Exploring Azure Network Latency: The Fundamentals
When I set out to explore network latency in Azure, I had a simple goal: to understand how physical distance affects performance. After all, we've all heard that farther apart means slower connections. But I wanted specifics - exactly how much slower? And how consistent is that performance? I also wanted to see how long lived TCP connections performed across the Azure network.
I'm sharing what I've learned from my first round of tests, setting a baseline that we can build on later.
My simple test setup
I kept things straightforward. I set up a few small VMs (B1, 1 vCPU, 1 GB RAM) in different locations and measured how long it took to send data between them:
- Server VM and client VM in the same zone in UK South
- Another client VM in a different zone but still in UK South
- A third client VM all the way in UK West
I connected everything with standard Azure networking - just basic VNET peering between regions, nothing fancy. This gave me a clean slate to work from.
How I measured things
My approach was pretty simple. I set up an echo server on port 7, and each client sent a small 64-byte packet once per second. The client measured how long it took to get a response.

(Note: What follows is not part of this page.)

{"formula": "rhombohedral WS₂", "case": "atomically thin sheet, 1L", "xc": "r2SCAN+D3(BJ)", "cleaving energy [J m-2]": 0.45}
{"formula": "CdSn₅O₆", "sg": "Pmm2", "case": "atomically thin sheet, thickness of 2 layers", "xc": "r2SCAN+D3(BJ)", "cleaving energy [J m-2]": 0.66}
{"formula": "ZrSSe", "sg": "P3̄m1", "case": "atomically thin sheet, 1L", "xc": "rev-vdW-DF2", "cleaving energy [J m-2]": 0.32}
{"formula": "WSeTe", "sg": "P63mc", "case": "sheet, 1 layer", "xc": "PBE+D3(BJ)", "cleaving energy [J m-2]": 0.63}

I ran each test for about 11 hours, collecting roughly 40,000 measurements per scenario. This was enough to spot any patterns or unusual behaviour.
For the curious: I've published all my testing tools on GitHub. The server uses xinetd to run a standard TCP echo service, and the client is a Python app that measures time with nanosecond precision.
What I found: the expected (and the surprising)
First, let's look at the numbers:
Location | Average Latency | Compared to Same AZ |
---|---|---|
Same AZ | 908 μs | - |
Cross AZ | 1,553 μs | 1.7x slower |
Cross Region | 5,387 μs | 5.9x slower |
The pattern is clear and matches what you'd expect: things that are closer together are faster to communicate. When the client and server sat in the same zone, messages took less than a millisecond to make the round trip. Moving to a different zone pushed that up by about 70%. Going all the way to another region meant waiting over 5 milliseconds.
Pretty boring so far, right? The more distance, the more latency - not exactly breaking news.
But when I looked closer, I found something more interesting...
The connection lifecycle
All the TCP connections eventually broke after about 11 hours. The timing of these breaks hints at what might be happening behind the scenes in Azure:
Connection | Failed At | Notes |
---|---|---|
Same AZ | 2025-03-20 10:04:12 | First to fail |
Cross Region | 2025-03-20 13:23:55 | Failed with Cross AZ |
Cross AZ | 2025-03-20 13:23:58 | Failed 3 seconds after Cross Region |
Just before the connections broke, I spotted some unusual latency patterns. For the Same AZ test, latency suddenly dropped by about 166 microseconds in the last 100 packets. The Cross AZ test showed the opposite: latency rose by about 70 microseconds before failure.
These shifts suggest Azure was moving VMs between hosts. The connections probably broke during routine maintenance activities rather than due to network issues.
The bottom line
So what does all this mean if you're building apps in Azure? Here are the practical takeaways:
-
Keep chatty services in the same zone when speed matters. My tests show cross-region communication is about 6 times slower than same-zone. For time-sensitive apps, this difference matters.
-
Plan for high availability with a speed trade-off. When you spread across zones for redundancy, you'll pay a speed penalty of about 70%.
-
Make your apps resilient to connection breaks. Even with this simple setup, connections eventually break. Use connection pooling with health checks, and consider refreshing connections proactively after 6-8 hours (well before the 11-hour mark where mine broke).
-
Cache aggressively for cross-region operations. The large latency penalty makes cross-region traffic best suited for background tasks or cached data, rather than real-time operations.
What's next?
This baseline work sets the stage for more interesting tests. In my next experiments, I'll be looking at:
- How different connection methods affect latency across very long distances
- Whether load balancers and private endpoints help or hurt performance
- How connection patterns change when we go across continents
Stay tuned - the next round of results turned out to be much more surprising!
All tests were performed in March 2025 on B1 Azure VMs across multiple regions. Your results might vary based on network conditions, VM types, and Azure infrastructure changes.